Well, devotion to the Heart of Christ has colored His life and our life. When we look at His life through His Heart, we are looking through the glorifying medium of His love. Every word of His lips and every thought of His mind and every act of His gracious hands is clothed in new light. Every truth about Him, all doctrines, are tinged with a new color. As we look on them through devotion to His Heart, we see them clad in the imperial colors of His love. Everything He said or thought, His whole life, in detail and in fulness, is a gift to us, a gift of divine love. "God so loved the world as to give us His only begotten Son." What is the color that has entered into the life of those devoted to His Heart? It is the return of that which beautified His life. Gratitude is the reflection of love. His life has come to us with every event of it bright and fair with love. Devotion to Christ's Heart gives back to Him lives lit up and colored with grateful love.

Proof is scarcely needed to show how devotion to the Heart of Christ has imparted warmth. It has enriched our prayers with a new vocabulary. It has made it impossible for insincerity to speak the language of this devotion and remain unchanged. The effort would be too great. Insincerity will be dumb, or, if it speaks, the earnest, glowing words, like so many insistent strokes, will fall on the most indifferent heart and beat it into fervor, or, perhaps, strike out a grain or two of fire to set a soul in flame and enkindle with good purposes an hour or two of life. Give fire an outlet and you give it intensity. A new language was the outlet of a warm heart which grew warmer with the expression of its devotion.
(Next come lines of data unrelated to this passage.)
Calculated properties

Compound & Space group & Case & Functional & Remark & Result & experiment \\
\hline
Al$_2$Ni$_5$ & R$\bar{3}$m & - & SevenNet-0 (machine-learned potential) & - & elastic constant C11 285.5 GPa; elastic constant C12 134.4 GPa; elastic constant C13 95.39 GPa; elastic constant C33 334.1 GPa; elastic constant C44 40.24 GPa & - \\
HfFe$_4$Si$_3$ & P4/mmm & ε$_{biax}$ = -1% in the (001) plane & MS-PBEl & - & energy relative to the unstrained cell 3.804 meV/atom; mean in-plane stress, positive in tension -5.203 GPa & - \\
ZnHf$_5$ & P$\bar{6}$2m & - & hybrid DFT (HSE06) & - & energy of formation 0.03 eV per atom & - \\
CdMg$_2$Se$_3$ & Cmc2$_1$ & - & hybrid DFT (HSE06) & - & theoretical band gap 2.94 eV & - \\
ordered Ge$_{0.75}$Sn$_{0.25}$Te & R$\bar{3}$m & - & BEEF-vdW & doubtful: it includes the strain energy of another functional's geometry & energy of formation -0.10 eV per atom & - \\
PdRaCl$_6$ & R$\bar{3}$m & - & HLE17 & - & hole mass (harmonic mean over directions) 2.030 m_e & - \\
ordered Sn$_{0.25}$Si$_{0.75}$ & C2/m & - & DFT (r2SCAN) & without LO-TO splitting & top optical phonon 504 cm⁻¹ & - \\
ZnS & P6$_3$mc & [1$\bar{1}$00] axis strained uniaxially by +0.5% & CAM-B3LYP & - & theoretical smallest direct gap 5.978 eV & unstrained ZnS (zinc blende, F-43m): band gap 3.68 eV (direct, bulk) \\
GaLuRb$_2$BrCl$_5$ & P1 & - & DFT-PBEsol & - & mean distance from Cl to its 2 nearest neighbours 2.741 Å & - \\
CrV$_2$Nb$_3$ & Cmmm & - & DFT (r2SCAN) & without LO-TO splitting & top optical phonon 266 cm⁻¹ & - \\
HfZnO$_3$ & R3c & - & DFT-PBEsol & - & volume 11.5 Å³ per atom & - \\
ordered Hf$_{0.5}$Zr$_{0.5}$S$_2$ & P$\bar{3}$m1 & ε$_{biax}$ = +0.75% in the (0001) plane & MACE-MPA-0+D3(BJ) (machine-learned potential) & - & volume 22.1 Å³ per atom & - \\
ZnCd$_2$Mg$_3$Te$_6$ & P$\bar{4}$m2 & - & DFT-PBEsol & - & lowest optical phonon at the zone centre (negative if imaginary) 26.77 cm⁻¹; mean electronic relative permittivity 7.043; mean lattice thermal conductivity at 300 K 4.186 W/(m K); lattice thermal conductivity across the c axis at 300 K 4.714 W/(m K); lattice thermal conductivity along the c axis at 300 K 3.130 W/(m K); mean lattice thermal conductivity at 300 K with a single isotope of each element 4.270 W/(m K) & - \\
Al$_2$SrS$_4$ & I422 & ε$_{biax}$ = -1.6% in the (110) plane & PET-OMat-S (machine-learned potential) & - & lowest optical phonon at the zone centre (negative if imaginary) 54.89 cm⁻¹ & - \\
BaPdGaSi2 & I4mm & - & rev-vdW-DF2 & - & energy of formation -0.49 eV per atom & - \\
PtNdMgGe$_2$ & I$\bar{4}$m2 & - & hybrid DFT (HSE06) & - & theoretical band gap 0.00 eV & - \\
AlAg$_4$ & I4/m & - & DFT-PBEsol & - & energy of formation -0.07 eV per atom & - \\
CdSiP$_2$ & I$\bar{4}$2d & ε$_{biax}$ = +1% in the (100) plane & r2SCAN0 & - & theoretical band gap 2.87 eV & CdSiP2 (chalcopyrite, I-42d): band gap 2.21 eV (300 K, pseudodirect, undoped) \\
Rh & P6$_3$/mmc & - & r2SCAN+rVV10 & doubtful & density of states within about 0.2 eV of the Fermi level 1.403 states/eV per atom & - \\
HP-Bi$_2$O$_3$ & - & ε$_{biax}$ = -0.8% in the (10$\bar{1}$0) plane & DFT-PBEsol & - & lowest optical phonon at the zone centre (negative if imaginary) 41.59 cm⁻¹; mean electronic relative permittivity 7.881; long-wavelength refractive index (mean over directions) 2.807 & unstrained Bi2O3 (α (bismite), P21/c): refractive index 2.42 (at 589 nm) \\
Ga$_5$InSb$_6$ & R3 & ε$_{biax}$ = +1% in the (0001) plane & DFT (LDA) & - & volume 29.2 Å³ per atom & - \\
Ru$_2$MgB$_2$ & P4/mbm & - & hybrid DFT (HSE06) & - & energy of formation -0.36 eV per atom & - \\
Li$_2$KRbS$_2$ & P4mm & - & PBEsol+D3 & - & theoretical band gap 2.76 eV & - \\
ScAsO$_4$ & P2/c & - & vdW-DF & - & hole mass (harmonic mean over directions) 2.843 m_e & - \\
Ir2CuAl & Fm-3m & - & PET-OMat-S (machine-learned potential) & - & shear modulus (Hill average) 91.66 GPa; Young's modulus (Hill average) 242.1 GPa; elastic constant C11 375.3 GPa; elastic constant C12 108.8 GPa; elastic constant C13 190.0 GPa; elastic constant C33 295.9 GPa & - \\
Zr$_3$La$_6$O$_2$ & I4/mmm & - & DFT-PBEsol & - & volume 26.8 Å³ per atom & - \\
RhZnScO$_4$ & Imma & - & hybrid DFT (HSE06) & - & lattice constant a 6.104 Å; lattice constant b 6.153 Å; lattice constant c 8.436 Å; density 5.813 g/cm³; mean distance to the nearest neighbour 2.009 Å; mean distance from Sc to its 6 nearest neighbours 2.092 Å & - \\
K2LiScI2Br4 & I4/m & +1.5% biaxial strain in the (110) plane, other dimensions held & DFT (LDA) & - & theoretical band gap 2.71 eV & - \\
PBiO$_5$ & C2/c & - & DFT-PBEsol & - & energy of formation -1.51 eV per atom & - \\
Bi$_2$Eu$_3$ & P$\bar{3}$m1 & - & hybrid DFT (HSE06) & - & lowest optical phonon at the zone centre (negative if imaginary) 51.35 cm⁻¹ & - \\
Al$_4$FeMn$_3$ & P4/mmm & ε$_{biax}$ = +1.5% in the (110) plane & DFT-PBEsol & - & volume 12.4 Å³ per atom & - \\
ordered In$_{0.75}$Al$_{0.25}$Sb & Pm & - & HISS & - & theoretical smallest direct gap 1.157 eV & - \\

But the new language was not all. The Heart of Christ sent further warmth into our life, because devotion to it brought the soul within the circle of its influence. When heresy and unbelief bore the hearts of men far away from Him, beyond the sphere of His rule and in rebellion to His law, this devotion came to draw the faithful believers nearer to the light and force from which they received their faith and to which they acknowledged obedience. They would not follow the rebellious on their wanderings through space, chilled and darkened. Christ had been their sun, and, in devoting themselves to His Heart they were setting aside everything that might eclipse the light or lessen the heat. They would not stay on some distant orbit, but would plunge into the very source and center of their day. The Heart of Christ meant His love, and those who practised this devotion were not dwelling on any comparatively cold action or word of His, but reached into the very furnace where His life was kindled, into the love which brought Him to earth and kept Him upon it and nailed Him to the cross.

And what, practically, did this new warmth mean for those who were pledged to the Heart of Christ? As looking at Christ's life through devotion to His Heart meant that it took on a new color in every detail, enriched the mind with new ideas, and so awakened the answer of gratitude, so also it meant the enrichment of the will with new purposes and fervent resolutions, and awakened and made vigorous the practice of reparation. Reparation is sympathy which has found expression in action. If this devotion leaves us with glowing words on our lips and a cold heart within us, then it falls short of its purpose; it is mere sentiment, and not conviction. If the heart is warmed into sympathy and yet finds no outlet except in protestations and professions, it is mere feeling. In neither case is it devotion. But if the fire of expression hands on its flame to the feeling and enkindles sympathy, and sympathy, in turn, inspires the burning resolve and the burning deed, then there is true devotion and true reparation. Gratitude is the answer devotion makes to the gift from a Heart; reparation is the answer devotion makes to a gift from a wounded Heart. Gratitude has done all when it hands back its life in thanksgiving. Reparation will not be content until the cross is removed from its living pedestal upon Christ's Heart, until the crown of thorns is unclasped from It, until the wound in It is healed beyond the possibility of reopening, until the Heart is as God made It, not as man made It — the Heart of Bethlehem, not that of Calvary.